Rosetta's side of the record is a song called So Warm A Solitude
, and was recorded during the Wake/Lift sessions. The time in which it was written really does show in its sound, as this 12-minute post-metal epic would have easily fit in with the songs from Rosetta's 2nd studio album. It isn't the heaviest thing that the band's ever written by far, and relies more on various reverb-heavy clean passages such as those found on (Temet Nosce), an instrumental from Wake/Lift. That's not to say that it doesn't have its skull-crushing moments: Armine's vocals are still as intense as ever, if not pushed back in the mix (another characteristic of Wake/Lift), and the last half-minute of the track is pretty damn heavy. The song is not exceptional by this exceptional band's standards, but remains a worthy listen, and a must-have if you're a die-hard fan of the band.
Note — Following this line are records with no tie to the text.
Calculated properties

r²SCAN run on Σ33 (225)[1-10] symmetric tilt grain boundary in bcc Ta (remark: this method missed its lab check; may depend on the cell's size) finished: grain boundary energy = 1.021 J/m², excess volume per area = 0.21 Å
r2SCAN+rVV10 run on antipolar orthorhombic (Pbca) HfO2 with Ca on 3.12% of the cation sites and compensating vacancies on 1.56% of the O sites, clamped to the polar phase's (111) plane at +2% biaxial strain, in its own lowest orientation, one quasi-random Hf31CaO63 cell (remark: not checked against measurements) finished: energy relative to the polar Pca21 film = -6.9 meV per formula unit
RPBE//rev-vdW-DF2 run on SiH3SiH2 adsorbed on Ru(0001) with an O precoverage of 5.9 nm⁻², cell cross-section 1.02 nm^2 (remark: the same calculation in rev-vdW-DF2 missed its lab check on clean surfaces; an adsorbate has partly split; an adsorbed state may be short-lived) finished: change in adsorption energy from the clean surface (positive if weaker) = 1.16 eV
transition-state theory on optB88-vdW//r2SCAN+rVV10 run on clean copper (111) surface, reaction Mo(CO)6 → Mo(CO)5* + CO*, 0.88 nm² periodic slab, gas held at 10 Pa (remark: r2SCAN+rVV10 missed its lab check on sticking probabilities; no saddle was found) finished: log10 of the forward rate per site in s⁻¹, ignoring the reverse reaction (250 °C) = 4.2
ωB97M-V/SMD//B3LYP-D4 with 12 explicit outer waters plus a DLPNO-CCSD(T) correction found without them run on formation of [In(C2H3N3)(H2O)5]³⁺ from [In(H2O)6]³⁺ and C2H3N3 in water with loss of H2O, ligand, in any protonation state: 1,2,4-triazole (remark: the same calculation in ωB97M-V/SMD missed its lab check; the method's mean absolute error on like measurements is 2.3 log units; a structure keeps a stray imaginary mode) finished: log10 of the binding constant at 25 °C = 2.3
HSE06 on r2SCAN+rVV10 geometries run on free-standing (100) slab of antipolar orthorhombic (Pbca) HfO2 with 7 cation layers, orientation given in the axes of a 10.0 × 5.2 × 5.0 Å cell, both faces clean (remark: this method missed its lab check; the k-mesh can miss a band edge) finished: ionisation energy (from the bulk band edge, face with the higher vacuum level) = 8.70 eV, ionisation energy (from the bulk band edge, face with the lower vacuum level) = 8.46 eV
scalar-relativistic PBE0 run on single gas-phase pair of neutral Xe and W atoms, lowest-energy state found, with respect to the isolated atoms (remark: not checked against measurements; lacks spin-orbit coupling, which matters here) finished: interaction energy (3.25 Å apart) = 0.026 eV
ωB97M(2)//PBE0-D3(BJ) run on gas-phase reaction Ti(OMe)3(OEt) → Ti(OH)(OMe)3 + C2H4 (remark: not checked against measurements) finished: activation enthalpy at 298 K (one step) = 263.3 kJ/mol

Compound; Space group; Case; Method; Result
PdSiP2; Ima2; -; MACE-MPA-0 (machine-learned potential); cell volume per atom 18.5 Å³/atom
CoNiSe3; Cmc2_1; -; LDA; DOS within ~0.2 eV of E_F 0.743 states/eV per atom
La5Y3Sb8; R-3m; -; r²SCAN; calculated band gap E_g 0.00 eV
MnP-type RuP; -; at 8 GPa; LDA; calculated band gap E_g 0.00 eV
Sn2NbSe6; C2/m; -; r²SCAN+D3(BJ); calculated band gap E_g 0.00 eV
ScZn2LiO4; I-42m; in the unit cell of LiZn2GaO4; GGA-PBEsol; "mean nearest-neighbour (NN) spacing 1.932 Å; mean bond length between the Sc site and its 4 nearest neighbours 1.965 Å"
O3-NaCoO2; R-3m; -; GGA-PBEsol; calculated band gap E_g 0.82 eV
Sn8GePb7; P-4; at 0.5 GPa; r²SCAN; calculated band gap E_g 0.00 eV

The second track on the album is called F#
, and is by Rosetta's fellow Philly natives Restorations. The track length is a whopping 9-and-a-half minutes (not as much as the Rosetta track, but still pretty damn long), but, like has been seen many times before, a good part of the song (the last 5 minutes) is all ambient noise. It's not bad by any means, but when considering how good the actual song was, it's disappointing that Restorations couldn't extend the track a bit, and makes it feel like the latter half was added just for the sake of some extra length. For the track itself really is a good listen. It's heavy and sludgy, but all the vocals are clean, if not a bit rough and raw (this is by no means a bad thing). It follows a basic structure and riff throughout, and has an extremely positive, almost happy vibe: you could dance to this track. The guitars are big and not overproduced, with the perfect amount of raw distortion added. The whole thing is, dare I say it, really damn catchy. It will
get stuck in your head for a good few hours after you give it a listen.
So I stand by what I said earlier: this split is not a game changer by any means, and has a long way to go before it could be considered exceptional. That being said, it really is a worthy listen especially if you're a die-hard Rosetta fan who needs a Rosetta fix, even if it isn't their best. Also, if you're just someone looking for some new music, or a new band to follow, Restoration's side of the split showcases this little band's talent and potential, and makes them some dudes to look out for in the future. So give it a listen: it can't hurt.